Hello, everybody.  Joe Morella and Frank Segers, your Classic Movie guys, back again with another meditation about the amazing show biz “canteens” of World War II.

The 1943 film “Stage Door Canteen — A Soldier’s Story” not only provided entertainment for the troops and folks back home, but it captured some of the best entertainers of the era on film so later generations could appreciate them.

Naturally, there were the big bands and band vocalists such as vocalist Peggy Lee with the Benny Goodman Orchestra (pictured above).

But there were also some big Broadway stars who people in the hinterlands (and we nearly 70 years later) might never have seen.  People such as Katherine Cornell.  Take a look because Cornell made no other films!

She was often touted as the “First Lady of the American Theatre.”  But the only record we have of her today are a few brief lines from “Romeo and Juliet.”

In “Stage Door Canteen” Cornell is serving coffee and donuts to a line of servicemen and to a very young Lon McAllister — so impressed at meeting her that he tells the legendary stage actress that he himself performed in the Shakespearean tragedy in high school.

Cornell and McAllister’s character then run through a few lines. It’s a poignant scene.

One of Joe’s favorite bits in the film is a production number by famed stripper Gypsy Rose Lee.

She is dressed as a milk maid but performs, in effect, her sensational strip from her burlesque days.  Of course, she begins with having so many clothes on that by the time she’s finished she’s still covered neck to toe, wrists to ankles.  But we at least are treated to the wit and personality for which she was noted.

Frank’s favorite is the performance of the Count Basie Orchestra fronted by sassy singer-actress Ethel Waters. (See our blog of Aug. 23.)

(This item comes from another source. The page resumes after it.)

0.5, 0.1052], ["Ga", 0.1667, 0.8333, 0.1052], ["Ga", 0.0, 0.0, 0.1052], ["Ga", 0.1667, 0.3333, 0.1052], ["Ga", 0.3333, 0.6667, 0.1052], ["Ga", 0.3333, 0.1667, 0.1052], ["Ga", 0.5, 0.5, 0.1052], ["Ga", 0.6667, 0.8333, 0.1052], ["Ga", 0.5, 0.0, 0.1052], ["Ga", 0.6667, 0.3333, 0.1052], ["Ga", 0.8333, 0.6667, 0.1052], ["Ga", 0.8333, 0.1667, 0.1052], ["N", 0.1667, 0.6667, 0.1181], ["N", 0.3333, 1.0, 0.1181], ["N", 0.1667, 0.1667, 0.1181], ["N", 0.3333, 0.5, 0.1181], ["N", 0.5, 0.8333, 0.1181], ["N", 0.5, 0.3333, 0.1181], ["N", 0.6667, 0.6667, 0.1181], ["N", 0.8333, 1.0, 0.1181], ["N", 0.6667, 0.1667, 0.1181], ["N", 0.8333, 0.5, 0.1181], ["N", 0.0, 0.8333, 0.1181], ["N", 1.0, 0.3333, 0.1181], ["Ga", 0.1667, 0.6667, 0.1578], ["Ga", 0.3333, 1.0, 0.1578], ["Ga", 0.1667, 0.1667, 0.1578], ["Ga", 0.3333, 0.5, 0.1578], ["Ga", 0.5, 0.8333, 0.1578], ["Ga", 0.5, 0.3333, 0.1578], ["Ga", 0.6667, 0.6667, 0.1578], ["Ga", 0.8333, 1.0, 0.1578], ["Ga", 0.6667, 0.1667, 0.1578], ["Ga", 0.8333, 0.5, 0.1578], ["Ga", 0.0, 0.8333, 0.1578], ["Ga", 1.0, 0.3333, 0.1578], ["N", 0.0, 0.5, 0.1707], ["N", 0.1667, 0.8333, 0.1707], ["N", 0.0, 0.0, 0.1707], ["N", 0.1667, 0.3333, 0.1707], ["N", 0.3333, 0.6667, 0.1707], ["N", 0.3333, 0.1667, 0.1707], ["N", 0.5, 0.5, 0.1707], ["N", 0.6667, 0.8333, 0.1707], ["N", 0.5, 0.0, 0.1707], ["N", 0.6667, 0.3333, 0.1707], ["N", 0.8333, 0.6667, 0.1707], ["N", 0.8333, 0.1667, 0.1707], ["Ga", 0.0, 0.5, 0.2103], ["Ga", 0.1667, 0.8333, 0.2103], ["Ga", 0.0, 0.0, 0.2103], ["Ga", 0.1667, 0.3333, 0.2103], ["Ga", 0.3333, 0.6667, 0.2103], ["Ga", 0.3333, 0.1667, 0.2103], ["Ga", 0.5, 0.5, 0.2103], ["Ga", 0.6667, 0.8333, 0.2103], ["Ga", 0.5, 0.0, 0.2103], ["Ga", 0.6667, 0.3333, 0.2103], ["Ga", 0.8333, 0.6667, 0.2103], ["Ga", 0.8333, 0.1667, 0.2103], ["N", 0.1667, 0.6667, 0.2233], ["N", 0.3333, 1.0, 0.2233], ["N", 0.1667, 0.1667, 0.2233], ["N", 0.3333, 0.5, 0.2233], ["N", 0.5, 0.8333, 0.2233], ["N", 0.5, 0.3333, 0.2233], ["N", 0.6667, 0.6667, 0.2233], ["N", 0.8333, 1.0, 0.2233], ["N", 0.6667, 0.1667, 0.2233], ["N", 0.8333, 0.5, 0.2233], ["N", 0.0, 0.8333, 0.2233], ["N", 1.0, 0.3333, 0.2233], ["H", 0.3333, 1.0, 0.244], ["H", 0.1667, 0.1667, 0.244], ["H", 0.3333, 0.5, 0.244], ["H", 0.5, 0.8333, 0.244], ["H", 0.6667, 0.6667, 0.244], ["H", 0.6667, 0.1667, 0.244], ["H", 0.8333, 0.5, 0.244], ["H", 0.0, 0.8333, 0.244], ["H", 1.0, 0.3333, 0.244], ["O", 0.1746, 0.1648, 0.6497], ["Si", 0.8238, 0.9058, 0.6205], ["O", 0.8659, 0.4133, 0.7793], ["O", 0.1678, 0.8748, 0.9623], ["O", 0.3357, 0.4994, 0.7618], ["O", 0.9695, 0.0477, 0.7861], ["O", 0.0531, 0.8181, 0.8873], ["O", 0.2704, 0.742, 0.7041], ["O", 0.3226, 0.4628, 0.8374], ["O", 0.4542, 0.001, 0.6047], ["O", 0.8164, 0.8197, 0.8168], ["O", 0.7757, 0.1456, 0.865], ["O", 0.929, 0.0623, 0.838], ["Ba", 0.0656, 0.3935, 0.8691], ["O", 0.9597, 0.9939, 0.7088], ["Si", 0.2427, 0.9932, 0.8044], ["O", 0.6759, 0.8792, 0.7011], ["O", 0.6892, 0.8725, 0.6027], ["Si", 0.4676, 0.4947, 0.8499], ["O", 0.8354, 0.1934, 0.6017], ["O", 0.6427, 0.4767, 0.9197], ["Si", 0.0058, 0.3255, 0.9511], ["O", 0.7343, 0.2654, 0.8218], ["O", 0.5565, 0.8918, 0.9209], ["Si", 0.8218, 0.1607, 0.6331], ["Si", 0.7689, 0.9995, 0.8523], ["Ba", 0.4295, 0.3045, 0.6781], ["Si", 0.8869, 0.5678, 0.7727], ["O", 0.9671, 0.952, 0.6033], ["O", 0.8089, 0.6327, 0.9621], ["O", 0.7875, 0.7596, 0.6358], ["Ba", 0.8471, 0.002, 0.9248], ["Ba", 0.5804, 0.3364, 0.7925], ["O", 0.5396, 0.1587, 0.8593], ["Ba", 0.2053, 0.3092, 0.7966], ["O", 0.5177, 0.6659, 0.6439], ["O", 0.4673, 0.3455, 0.8556], ["Si", 0.3521, 0.5809, 0.6345], ["O", 0.2857, 0.378, 0.7122], ["Ba", 0.1831, 0.9434, 0.6319], ["O", 0.0207, 0.2498, 0.7515], ["Si", 0.7138, 0.2465, 0.8553], ["O", 0.0032, 0.4663, 0.962], ["Ba", 0.3656, 0.4808, 0.9238], ["O", 0.2706, 0.0858, 0.871], ["O", 0.3849, 0.2938, 0.7551], ["Si", 0.8032, 0.9091, 0.7195], ["Si", 0.9004, 0.1132, 0.7651], ["O", 0.3175, 0.1512, 0.963], ["Si", 0.3577, 0.1299, 0.7504], ["O", 0.7545, 0.5259, 0.7516], ["Si", 0.198, 0.956, 0.8938], ["Si", 0.5436, 0.1344, 0.6249], ["O", 0.7936, 0.7607, 0.7309], ["Si", 0.7222, 0.6661, 0.8055], ["O", 0.2465, 0.5876, 0.8961], ["O", 0.0487, 0.4988, 0.6912], ["O", 0.6487, 0.6588, 0.7765], ["O", 0.1686, 0.0367, 0.9196], ["Ba", 0.0862, 0.85, 0.7166], ["O", 0.2314, 0.0417, 0.7734], ["O", 0.867, 0.1872, 0.9637], ["O", 0.3102, 0.2029, 0.6049], ["Si", 0.1704, 0.6458, 0.6796], ["Ba", 0.7834, 0.6341, 0.8803], ["O", 0.0306, 0.676, 0.7602], ["Ba", 0.1334, 0.6763, 0.9271], ["O", 0.591, 0.5486, 0.6047], ["O", 0.3557, 0.1463, 0.8205], ["O", 0.3219, 0.4203, 0.6367], ["O", 0.6296, 0.2816, 0.608], ["O", 0.313, 0.0827, 0.7201], ["Ba", 0.1367, 0.5232, 0.7399], ["O", 0.0026, 0.3018, 0.9191], ["O", 0.5423, 0.5278, 0.7293], ["Si", 0.6312, 0.6142, 0.6351], ["O", 0.5079, 0.9854, 0.9651], ["Ba", 0.5058, 0.8825, 0.6729], ["O", 0.5208, 0.588, 0.8763], ["O", 0.6444, 0.5096, 0.6556], ["O", 0.7595, 0.9023, 0.8769], ["O", 0.3762, 0.7067, 0.9606], ["Si", 0.2253, 0.2619, 0.623], ["Ba", 0.5352, 0.1541, 0.9259], ["Si", 0.665, 0.4944, 0.9517], ["O", 0.7949, 0.3926, 0.8699], ["O", 0.2721, 0.6202, 0.6577], ["O", 0.1212, 0.2835, 0.6036], ["Ba", 0.4476, 0.7988, 0.8743], ["O", 0.6408, 0.9352, 0.8314], ["Ba", 0.8762, 0.5017, 0.644], ["O", 0.1034, 0.7303, 0.6644], ["Si", 0.5208, 0.8545, 0.9522], ["O", 0.0932, 0.9598, 0.8185], ["O", 0.5294, 0.5015, 0.9642], ["Si", 0.6827, 0.6219, 0.7459], ["Si", 0.3772, 0.4249, 0.7388], ["O", 0.6571, 0.1046, 0.6412], ["O", 0.8479, 0.0301, 0.6417], ["O", 0.3008, 0.8907, 0.8078], ["Si", 0.4046, 0.1793, 0.8525], ["O", 0.0128, 0.357, 0.8151], ["O", 0.9982, 0.664, 0.5925], ["Si", 0.9549, 0.9726, 0.815], ["O", 0.7837, 0.983, 0.7478], ["O", 0.8265, 0.6025, 0.8007], ["Ba", 0.5308, 0.9299, 0.7859], ["O", 0.9143, 0.294, 0.6511], ["Si", 0.8669, 0.3015, 0.8012], ["Ba", 0.0434, 0.2355, 0.6868], ["O", 0.0294, 0.0127, 0.9636], ["O", 0.6564, 0.85, 0.9647], ["O", 0.4927, 0.1298, 0.7628], ["O", 0.3209, 0.927, 0.9027], ["O", 0.1534, 0.3425, 0.9632], ["O", 0.6585, 0.3509, 0.9637], ["O", 0.4385, 0.1174, 0.6491], ["Si", 0.171, 0.0184, 0.9524], ["O", 0.6025, 0.5653, 0.8267], ["O", 0.8033, 0.1538, 0.7845], ["O", 0.3217, 0.6302, 0.6061]]}, "definitions": "The barrier for holes is the channel's valence edge less the insulator's, and that for electrons is the insulator's conduction edge less the channel's. By our own rule, the glass's valence edge passes over one filled level for every 20 anions, which in oxides usually puts it 0.2 to 0.7 eV under the highest, and with nitrogen can put it further. Its conduction edge passes over up to as many empty levels that are spread over fewer than ten atoms.", "run_times": ["r²SCAN and HSE06 on the channel's crystal (4 atoms): 11 s on 16 vCPUs (Intel Xeon).", "melt, quench and vibrations of the glass with PET-MAD, 6 runs (104 atoms): 977 to 2,021 s each on 4 vCPUs (AMD EPYC, Intel Xeon).", "r²SCAN relaxation of the glass in the DFT code, 6 runs (104 atoms): 149 to 1,485 s each on 16 vCPUs (AMD EPYC, Intel Xeon).", "levels of the glass in the DFT code, once with HSE06 and twice with dielectric-dependent PBE0, 6 runs (104 atoms): 160 to 282 s each on 16 vCPUs (AMD EPYC).", "melt and quench of the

Other Broadway notables who perform in the film include Ray Bolger, Ed Wynn and Ethel Merman. And for the more serious in the audience, the movie made room for a spot by famed violinist Yehudi Menuhin.

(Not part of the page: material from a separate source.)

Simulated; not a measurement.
{"formula": "EuZnCl4", "space_group": "I4_1/a", "property": "refractive index and optical absorption", "method": {"name": "r²SCAN+rVV10 by independent particles, moved to HSE06's gap, without excitons, local fields, phonons or spin–orbit coupling", "program": "dft", "known_error": "We have no test on magnets, and in our tests on 54 other crystals with direct gaps over 1.2 eV, it missed the refractive index measured below the gap by 3% on average."}, "notes": ["The onsets share the error of HSE06's gap. In our tests on three rock-salt chalcogenides of divalent europium, HSE06's gap was 1 to 1.5 eV narrower than the measured one, and we have no test on its other compounds.", "The remaining notes are on the crystal's structure and ground state.", "r²SCAN can make the volume of a compound of divalent Eu 5% too small.", "r²SCAN puts europium's filled 4f states too high, so the real gap may be much wider than r²SCAN's.", "r²SCAN+rVV10 can choose the wrong magnetic order, or give one to a crystal that really has none."], "caution": "Some of these results are doubtful; see the notes after them.", "structure": {"origin_choice": 2, "cell": {"a": 6.442, "c": 14.126}, "sites": [["Eu", "4a", 0, 0.25, 0.125], ["Zn", "4b", 0, 0.25, 0.625], ["Cl", "16f", 0.1592, 0.0092, 0.2923]], "relaxed_in": "r²SCAN+rVV10", "starting_structure": "a calculated one, made by putting other elements into a structure from the Materials Project or the Crystallography Open Database and relaxing it with the learned potential PET-OMat"}, "values": {"refractive_index_at_long_wavelengths": 1.78, "electronic_permittivity": 3.17, "refractive_index_at_589_nm": 1.81, "refractive_index_at_589_nm_by_polarisation": {"across c": 1.82, "along c": 1.8}, "birefringence_at_long_wavelengths": 0.015, "birefringence_at_589_nm": 0.018, "abbe_number": 29, "onset_of_direct_absorption_at_1_per_μm_eV": 3.45, "onset_above_band_gap_eV": 0.11, "onset_of_direct_absorption_at_10_per_μm_eV": 4.91, "direct_absorption_at_589_nm_per_μm": 0, "efficiency_of_an_ideal_solar_cell_0.5_μm_thick_by_direct_absorption_percent": 1.5}, "ground_state": {"method": "r²SCAN+rVV10", "program": "dft", "energy_above_hull_meV_per_atom": 9, "magnetic_order": "ferromagnetic", "kind_of_order_is_decided_in_this_method": false}, "notes_on_the_results": {"notes": ["Every transition is moved up by 2.12 eV, which makes the least direct gap 3.36 eV, as in HSE06. The band gap in HSE06 is 3.34 eV, and without phonons nothing is absorbed between the two.", "The transition across r²SCAN+rVV10's least direct gap, at Γ, is weak: its Kane energy 2|p|²/m is 0.07 eV, as a mean over polarisations (0.10 across c and 0.01 along c). That is summed over the 13 transitions within about 0.03 eV of the lowest. No transition at that point up to 3.0 eV higher has a mean Kane energy of 1 eV.", "The polarisations' onsets lie close together: their spread, from where one reaches 1 per μm to where all do, is 0.04 eV.", "Up to 10 eV, the mean ε₂, smoothed by 0.1 eV, has peaks of 0.73 at 3.8 eV, 0.46 at 4.3 eV and 0.83 at 5.1 eV.", "The shift exceeds the gap that it corrects, so the strength of the absorption near the edge is uncertain. Where that absorption is strong, the index is uncertain too, even at long wavelengths. In a magnet one shift for all transitions is crude, and those within an ion's own shell, which colour many such crystals, are missing. r²SCAN+rVV10 misplaces the f levels of Eu, so the transitions from or to them are unreliable.", "The remaining notes are on the crystal's structure and ground state.", "The magnetic order is undecided, since the lowest states are too close to rank with confidence."]}, "run_times": {"this_property": ["HSE06 single point with band energies (12 atoms, 32 k-points, bands at 4 k-points, spin-polarised): 38 s on 16 vCPUs (AMD EPYC).", "r²SCAN+rVV10 single point with independent-particle optics (12 atoms, 128 k-points, 142 bands, k·p interpolation between the k-points, spin-polarised): 51 s on 16 vCPUs (Intel Xeon).", "r²SCAN+rVV10 single point with independent-particle optics (12 atoms, 128 k-points, 1 k-point for the optics, 43 empty bands, spin-polarised): 54 s on 16 vCPUs (Intel Xeon).", "Together these used 38 vCPU-minutes."]}}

Sequences for the film were shot in New York and Hollywood.

Through the years of the War the New York Stage Door Canteen entertained thousands of servicemen.  There was even a branch of the Stage Door Canteen in Philadelphia  (Broadway always had an “out of town.”)

Who knew when “Stage Door Canteen — A Soldier’s Story” was made that it would in ensuing decades morph from light musical and comedy entertainment into a fascinating bit of cultural history?